I shuddered at the thought. The dark insides of the houses seemed like a nesting place for mosquitoes and a crypt for ancient Chinese warlords. They appeared gloomy, dank, and sweaty. As for the fact that we owned a house here, or that my grandparents had lived here almost in a prior life- that was virtually inconceivable. My mother had spent four years of her childhood in this very village where she had been prosecuted for her family’s wealth and education in the Cultural Revolution. She had gone to college, vowing never to come back.

“Hello, hello!” a warm greeting called out, “Oh, it’s so nice to finally see you again!”

An old portly woman with graying curly hair and deep-set wrinkles smiled down at us. She was a frantic commotion of activity, bustling around the house preparing and shouting orders while peeling pea pods. I reluctantly opened the fence and walked through the threshold.

A semi-lit interior greeted me as sunlight streamed in through the skylights, diverging into a million rays against the dirt floor. Simple wooden furniture adorned the room and a group of chattering men and women sat at a round wooden table, gossiping and cracking pumpkin seeds. A man suddenly exclaimed, spitting on the floor in protest. I jumped back in surprise, and when he turned around, he laughed with a full grin missing almost six teeth.

“Don’t mind Old Tiger’s manners Little Miss,” the old women said behind me, “come take a seat. My name is Beautiful Orchid but you can call me Auntie. Oh my, look how much you’ve grown! You’re so tall, and so pale too.”

I smiled hesitantly back at her as she quickly pushed me into a seat. My mother encouragingly smiled at me before joining in on their animated discussion, asking about the latest news.

“What? Little Dragon married Precious Jade? I can’t believe it, they were both so small when I left,” my mother exclaimed.

I sighed and settled back into the chair, carefully observing the people around me.

After a few hours, I began to realize how ignorant my ill-conceived judgments and first impressions had been. These people were not filthy; they still cared about what they looked like. They did not possess cavemen-like manners; they just had different customs than I did. And most of all, they were not simple-minded or unsophisticated; rather, they had huge hearts, and they were sophisticated in the areas that mattered to them.

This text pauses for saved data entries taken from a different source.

C 12.319 1.165 16.396
H 2.357 1.77 16.355
C 1.878 5.061 16.383
C 5.881 5.12 16.409
H -0.313 6.576 16.468
H -3.748 9.745 16.506
H 6.377 6.064 16.628
H 12.855 0.28 16.731
H 6.185 0.666 16.729
H 11.269 1.131 16.68
H -0.271 2.083 16.717
C 2.455 2.78 16.748
H 2.87 5.448 16.683
H -1.978 7.147 16.724
H -4.083 7.987 16.666
H 6.448 4.26 16.759
H 4.867 5.112 16.803
H -1.636 5.387 16.752
H -1.15 10.374 16.812
H 3.526 2.938 16.966
H 9.541 3.44 17.058
H 1.269 5.066 17.303
H 1.923 2.855 17.712

A slab (C9Cu108H27NO21S7, net moment 0.8 μB), relaxed in r2SCAN+rVV10 with the first 54 atoms held:
173
Lattice="13.0813 0 0 -6.5407 11.3288 0 0 0 30" pbc="T T F"
Cu 2.907 0 6
Cu 7.267 0 6
Cu 11.628 0 6
Cu 0.727 1.259 6
Cu 5.087 1.259 6
Cu 9.448 1.259 6
Cu -1.454 2.518 6
Cu 2.907 2.518 6
Cu 7.267 2.518 6
Cu 0.727 3.776 6
Cu 5.087 3.776 6
Cu 9.448 3.776 6
Cu -1.454 5.035 6
Cu 2.907 5.035 6
Cu 7.267 5.035 6
Cu -3.634 6.294 6
Cu 0.727 6.294 6
Cu 5.087 6.294 6
Cu -1.454 7.553 6
Cu 2.907 7.553 6
Cu 7.267 7.553 6
Cu -3.634 8.811 6
Cu 0.727 8.811 6
Cu 5.087 8.811 6
Cu -5.814 10.07 6
Cu -1.453 10.07 6
Cu 2.907 10.07 6
Cu 1.454 0 8.056
Cu 5.814 0 8.056
Cu 10.174 0 8.056
Cu -0.727 1.259 8.056
Cu 3.634 1.259 8.056
Cu 7.994 1.259 8.056
Cu 1.454 2.518 8.056
Cu 5.814 2.518 8.056
Cu 10.174 2.518 8.056
Cu -0.727 3.776 8.056
Cu 3.634 3.776 8.056
Cu 7.994 3.776 8.056
Cu -2.907 5.035 8.056
Cu 1.454 5.035 8.056
Cu 5.814 5.035 8.056
Cu -0.727 6.294 8.056
Cu 3.634 6.294 8.056
Cu 7.994 6.294 8.056
Cu -2.907 7.553 8.056
Cu 1.454 7.553 8.056
Cu 5.814 7.553 8.056
Cu -5.087 8.811 8.056
Cu -0.727 8.811 8.056
Cu 3.634 8.811 8.056
Cu -2.907 10.07 8.056
Cu 1.454 10.07 8.056
Cu 5.814 10.07 8.056
Cu 2.168 3.773 10.042
Cu 2.153 1.235 10.069
Cu 10.884 1.243 10.13
Cu 6.548 1.262 10.091
Cu -0.023 2.491 10.1
Cu 4.373 2.507 10.08
Cu 8.718 2.511 10.099
Cu 6.524 3.776 10.143
Cu 10.905 3.765 10.119
Cu -0.003 5.044 10.09
Cu 4.352 5.023 10.131
Cu 8.711 5.027 10.137
Cu -2.179 6.275 10.118
Cu 2.153 6.263 10.112
Cu 0.02 7.528 10.122
Cu 4.326 7.515 10.105
Cu 8.7 7.508 10.135
Cu -2.182 8.785 10.085
Cu 2.17 8.776 10.096
Cu 6.546 8.79 10.117
Cu -4.376 10.048 10.074
Cu -0.012 10.053 10.11
Cu 4.338 10.06 10.097
Cu -2.18 11.315 10.079
Cu 2.164 11.318 10.127
Cu 6.53 11.318 10.141
Cu 6.523 6.292 10.155
Cu 2.905 2.493 12.028
Cu 0.754 3.758 12.04
Cu 2.907 0.007 12.058
Cu 7.228 0.019 12.122
Cu 5.064 1.283 12.087
Cu 7.264 2.543 12.138
Cu 11.629 2.496 12.145
Cu 9.466 3.771 12.124
Cu -1.381 4.98 12.104
Cu 2.85 4.951 12.127
Cu 2.853 7.466 12.109
Cu -1.427 7.57 12.074
Cu -3.647 8.797 12.056
Cu 0.71 8.835 12.114
Cu 5.055 8.777 12.055
Cu -1.513 10.042 12.106
Cu 2.879 10.04 12.135
Cu 7.266 10.063 12.137
Cu 5.048 11.254 12.148
Cu 9.425 1.228 12.165
Cu 0.778 1.272 12.182
Cu 5.036 3.741 12.192
Cu 7.285 5.042 12.163
Cu -3.597 6.28 12.212
Cu 5.028 6.295 12.168
Cu 7.258 7.552 12.24
O 8.619 2.425 13.814
O 6.087 0.781 13.852
Cu 2.094 3.473 14.007
O 2.261 7.196 14.019
O 1.616 9.529 13.953
O -5.018 10.035 14.009
O -0.959 5.073 14.132
O -1.055 7.506 14.056
O -1.727 10.076 14.118
O 11.621 2.37 14.204
O 7.154 4.987 14.192
O 5.017 6.199 14.223
O 5.198 11.269 14.18
O 0.707 1.279 14.306
O 5.046 3.765 14.314
O -3.11 6.221 14.343
O 7.447 7.715 14.301
S -1.663 6.279 14.601
H 4.363 8.959 14.59
S 12.363 1.183 14.666
S 5.758 5.002 14.669
S 5.13 0.049 14.754
S 2.085 8.414 14.85
S 7.687 8.991 15.002
O 3.968 0.83 15.087
S 8.557 2.223 15.335
H -3.094 8.625 15.338
C 3.669 8.904 15.427
H 10.511 3.525 15.589
H 1.364 5.716 15.641
O 9.198 0.974 15.687
H 9.006 4.487 15.701
N 2.019 3.754 15.832
O 7.223 2.42 15.851
O 6.628 9.368 15.906
H 3.567 9.887 15.885
H 0.4 10.496 15.944
C 9.504 3.564 15.994
O 1.233 8.211 15.994
C -3.945 8.806 15.988
H 4.014 8.156 16.137
C -0.527 10.988 16.221
C -1.421 6.364 16.344
C 12.276 1.145 16.416
H 2.333 1.776 16.413
C 1.803 5.057 16.382
C 5.854 5.125 16.418
H -0.394 6.681 16.506
H -3.816 9.746 16.524
H 6.355 6.067 16.637
H 12.815 0.254 16.734
H 6.208 0.593 16.741
H 11.221 1.086 16.678
H 2.746 5.523 16.714
H -2.106 7.106 16.742
H -4.125 7.984 16.678
H -0.337 2.056 16.786
C 2.463 2.785 16.795
H 6.415 4.261 16.769
H 4.84 5.126 16.812
H -1.622 5.382 16.766
H -1.16 10.315 16.798
H 3.539 2.906 17.001
H 9.495 3.435 17.077
H 1.161 5.003 17.274
H 1.93 2.911 17.748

I learned to pry apart pumpkin seeds with my teeth, l learned to play mahjong and bluff, and I learned to tease chickens and make them splutter. But most of all, I learned that despite their appearances, everyone was a human being, everyone had hopes and dreams and lives (though all very different from one another).

I was repulsed by them simply because they were different from me. What made my standard of cleanliness correct or better? Their state of living wasn’t lethal, nor was it detrimental to their health, who was I to judge them on how they carried out their customs?

These villagers led very minimal lives, and their main excitement may be who can spit watermelon seeds the farthest. But they still “lived” just as fully as someone who won the 2012 Olympics or traveled around the world. This village was where my roots were truly, and I could almost picture myself as part of this world, running barefoot through the grass and enjoying late night dinners on the porch. This was not the life I would choose, but I knew - and could now fully accept - that this was a part of my history.

I loved my “family” in the village, and I knew they loved me in their own way. Before I left, Beautiful Orchid pressed in my hand a worn black and white photograph. When I looked closely at it, I saw a young Beautiful Orchid smiling in front of a rice field next to a youthful woman I could not recognize. Both had vibrant smiles that lit up their faces as they linked arms with one another.

“Who is that other woman Auntie?” I asked.

“Silly girl, that is your grandmother,” she tousled my hair affectionately and gave my face a long look as if trying to memorize every detail, “I will be thinking of you.”